As one Delaware judge put it long ago, the Delaware courts conducting an appraisal proceeding have long ago “rejected placing absolute confidence in the market price for a share of stock.” Kleinwort Benson Ltd. v. Silgan Corp., No. 11107, 1995 Del. Ch. LEXIS 75 (Del. Ch. June 15, 1995) (Chandler, V.C.). For one thing, a publicly traded stock price is solely a measure of the value of a minority position and market price therefore reflects only the value of a single share. Delaware courts thus adjust the market value to compensate for that so-called inherent minority discount.

Furthermore, even if a court wanted to look at a company’s most recent stock price preceding the merger date as a factor in determining enterprise value, that price may already be impacted by short-term news and noise. Indeed, short-term economic and political realities — such as short-term unemployment rates, lending rates and monetary policy — may have an outsized impact on the stock market while having no necessary correlation to the underlying fundamentals of a company or its industry. That markets overreact is implied in the so-called “bounce back” period used to calculate damages under the Private Securities Litigation Reform Act, which determines damages by using the mean trading price during the 90-day period following the dissemination of corrective information rather than the trading price on just the first day.

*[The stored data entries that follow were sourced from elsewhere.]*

Simulation summary

SnNiTe [Pmn2_1, #31] / DFT (r2SCAN) / colour parameter L*: 81 / CIELAB red-green coordinate a*: 4 / b*: 1 / chroma in the CIE L*a*b* colour space: 4
SnGa4Ag3Ca2 [P-4m2, #115] / DFT (r2SCAN) / colour parameter L*: 78 / CIELAB red-green coordinate a*: 0.00 / b*: -5 / chroma in the CIE L*a*b* colour space: 5
Cu3ScY [Cmcm, #63] / DFT (r2SCAN) / colour parameter L*: 84 / CIELAB red-green coordinate a*: 0.00 / b*: 24 / chroma in the CIE L*a*b* colour space: 24
ZnPd8Si2 [C2/m, #12] / DFT (r2SCAN) / colour parameter L*: 79 / CIELAB red-green coordinate a*: 0.00 / b*: 3 / chroma in the CIE L*a*b* colour space: 3
Al6HfLi [P4/mmm, #123] / DFT (r2SCAN) / colour parameter L*: 84 / CIELAB red-green coordinate a*: -2 / b*: -4 / chroma in the CIE L*a*b* colour space: 5
AuNiLa2 [Pmn2_1, #31] / DFT (r2SCAN) / colour parameter L*: 80 / CIELAB red-green coordinate a*: 4 / b*: 2 / chroma in the CIE L*a*b* colour space: 4
GaY6Te5 [C2/m, #12] / r2SCAN+rVV10 / colour parameter L*: 62 / CIELAB red-green coordinate a*: -3 / b*: 8 / chroma in the CIE L*a*b* colour space: 9
Zn2Pt9Sb [P4/mmm, #123] / DFT (r2SCAN) / colour parameter L*: 85 / CIELAB red-green coordinate a*: -1 / b*: 5 / chroma in the CIE L*a*b* colour space: 5
La2Zn [Pnma] / DFT (r2SCAN) / colour parameter L*: 86 / CIELAB red-green coordinate a*: -2 / b*: 2 / chroma in the CIE L*a*b* colour space: 3
Ru3MgSc4 [P4/mmm, #123] / DFT (r2SCAN) / colour parameter L*: 76 / CIELAB red-green coordinate a*: 1 / b*: 9 / chroma in the CIE L*a*b* colour space: 9
Ca3Pd4Ge4 [Immm] / DFT (r2SCAN) / colour parameter L*: 79 / CIELAB red-green coordinate a*: -2 / b*: 5 / chroma in the CIE L*a*b* colour space: 6
Ni2B [I4/mcm] / DFT (r2SCAN) / colour parameter L*: 78 / CIELAB red-green coordinate a*: 1 / b*: -4 / chroma in the CIE L*a*b* colour space: 5
Nb2RhAl3 [P63/mmc] / DFT (r2SCAN) / colour parameter L*: 76 / CIELAB red-green coordinate a*: 1 / b*: -2 / chroma in the CIE L*a*b* colour space: 2
Pt2ZrScLa2 [Ibam, #72] / DFT (r2SCAN) / colour parameter L*: 78 / CIELAB red-green coordinate a*: -3 / b*: 7 / chroma in the CIE L*a*b* colour space: 8
LaLiGe [P-62m, #189] / DFT (r2SCAN) / colour parameter L*: 77 / CIELAB red-green coordinate a*: 0.00 / b*: -1 / chroma in the CIE L*a*b* colour space: 1
Nb3Ti3GeSi2 [P-62m, #189] / DFT (r2SCAN) / colour parameter L*: 81 / CIELAB red-green coordinate a*: -3 / b*: 16 / chroma in the CIE L*a*b* colour space: 17
RhRu3 [Pmmn, #59] / DFT (r2SCAN) / colour parameter L*: 88 / CIELAB red-green coordinate a*: -2 / b*: 0.00 / chroma in the CIE L*a*b* colour space: 2
ZnPd4CaSb2 [R-3m, #166] / DFT (r2SCAN) / colour parameter L*: 78 / CIELAB red-green coordinate a*: -1 / b*: 10 / chroma in the CIE L*a*b* colour space: 10
LaAs2P [Pm, #6] / DFT (r2SCAN) / colour parameter L*: 71 / CIELAB red-green coordinate a*: 0.00 / b*: 0.00 / chroma in the CIE L*a*b* colour space: 0.00
C36 Ni2Mg [P6_3/mmc, #194] / DFT (r2SCAN) / colour parameter L*: 83 / CIELAB red-green coordinate a*: 0.00 / b*: 6 / chroma in the CIE L*a*b* colour space: 6
La4Bi2TeSe [P2/m] / r2SCAN+rVV10 / colour parameter L*: 63 / CIELAB red-green coordinate a*: -1 / b*: -4 / chroma in the CIE L*a*b* colour space: 4
ZrCo2Zn [P4/mmm] / DFT (r2SCAN) / colour parameter L*: 79 / CIELAB red-green coordinate a*: 0.00 / b*: 1 / chroma in the CIE L*a*b* colour space: 1
Ca2PtSn [P21/m] / DFT (r2SCAN) / colour parameter L*: 73 / CIELAB red-green coordinate a*: 5 / b*: 15 / chroma in the CIE L*a*b* colour space: 16
WAlSi [I4mm] / DFT (r2SCAN) / colour parameter L*: 65 / CIELAB red-green coordinate a*: 6 / b*: -4 / chroma in the CIE L*a*b* colour space: 7
Sn2In5Mg5 [C2/m, #12] / DFT (r2SCAN) / colour parameter L*: 93 / CIELAB red-green coordinate a*: -1 / b*: -1 / chroma in the CIE L*a*b* colour space: 1
Ni5ScP [P4/mmm, #123] / DFT (r2SCAN) / colour parameter L*: 81 / CIELAB red-green coordinate a*: 3 / b*: 7 / chroma in the CIE L*a*b* colour space: 7
Zn3AuBa [I4mm, #107] / DFT (r2SCAN) / colour parameter L*: 86 / CIELAB red-green coordinate a*: -4 / b*: 4 / chroma in the CIE L*a*b* colour space: 6
AlCuZr [Imma, #74] / DFT (r2SCAN) / colour parameter L*: 78 / CIELAB red-green coordinate a*: 1 / b*: 9 / chroma in the CIE L*a*b* colour space: 10
IrZrLa2P2O2 [P-4m2, #115] / DFT (r2SCAN) / colour parameter L*: 59 / CIELAB red-green coordinate a*: 0.00 / b*: -10 / chroma in the CIE L*a*b* colour space: 10
Sc5InGe2 [I4/mcm] / DFT (r2SCAN) / colour parameter L*: 70 / CIELAB red-green coordinate a*: 7 / b*: -2 / chroma in the CIE L*a*b* colour space: 7
SrIrZnSn2 [P4/nmm] / DFT (r2SCAN) / colour parameter L*: 80 / CIELAB red-green coordinate a*: 0.00 / b*: 10 / chroma in the CIE L*a*b* colour space: 10
Zr2Hf2O [P4/mmm, #123] / DFT (r2SCAN) / colour parameter L*: 82 / CIELAB red-green coordinate a*: -1 / b*: 1 / chroma in the CIE L*a*b* colour space: 2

But even beyond these considerations, the Delaware courts have identified as recently as last week another factor making a public stock price far less reliable in the valuation exercise; namely, the downward pressure a stock price will experience over time as a result of a prolonged sale process. Where a company is on the sales block for an extended time, even the mean stock price measured over a prolonged period of time will not provide the court with sufficient insight into the company’s long-term growth potential to provide a basis for the valuation exercise to be built upon. Thus, evidence that the “stock price may have undervalued the company due to the company’s inability to make acquisitions while it was up for sale” led one court to recently reject the stock’s trading price as an indicator of fair value. Huff Fund Investment Partnership d/b/a Musashi II Ltd. v. CKx, Inc., Case No. 6844-VCG (Nov. 1, 2013).

A stockholder pursuing appraisal rights is entitled to the present value of the long-term going concern value of her stock, often with the expectation that holding onto that stock over the long term is likely to realize more value than what can be achieved in a near-term sale in the existing economic environment. Courts are therefore careful to rise above immediate or even long-term market conditions and are predisposed to give little weight to the stock trading price as a proxy for whatever longer-term value that stock might represent. This is especially so where there is no reliable evidence that the stock trades in an efficient market that would permit a court to even consider whether the stock price is reflective of fair value. Moreover, in any event, Delaware law requires courts to undertake an independent evaluation of the stock’s fair value at the time of a transaction, and courts therefore cannot place too much weight on trading price as a substitute for engaging in their own independent analysis of fair value.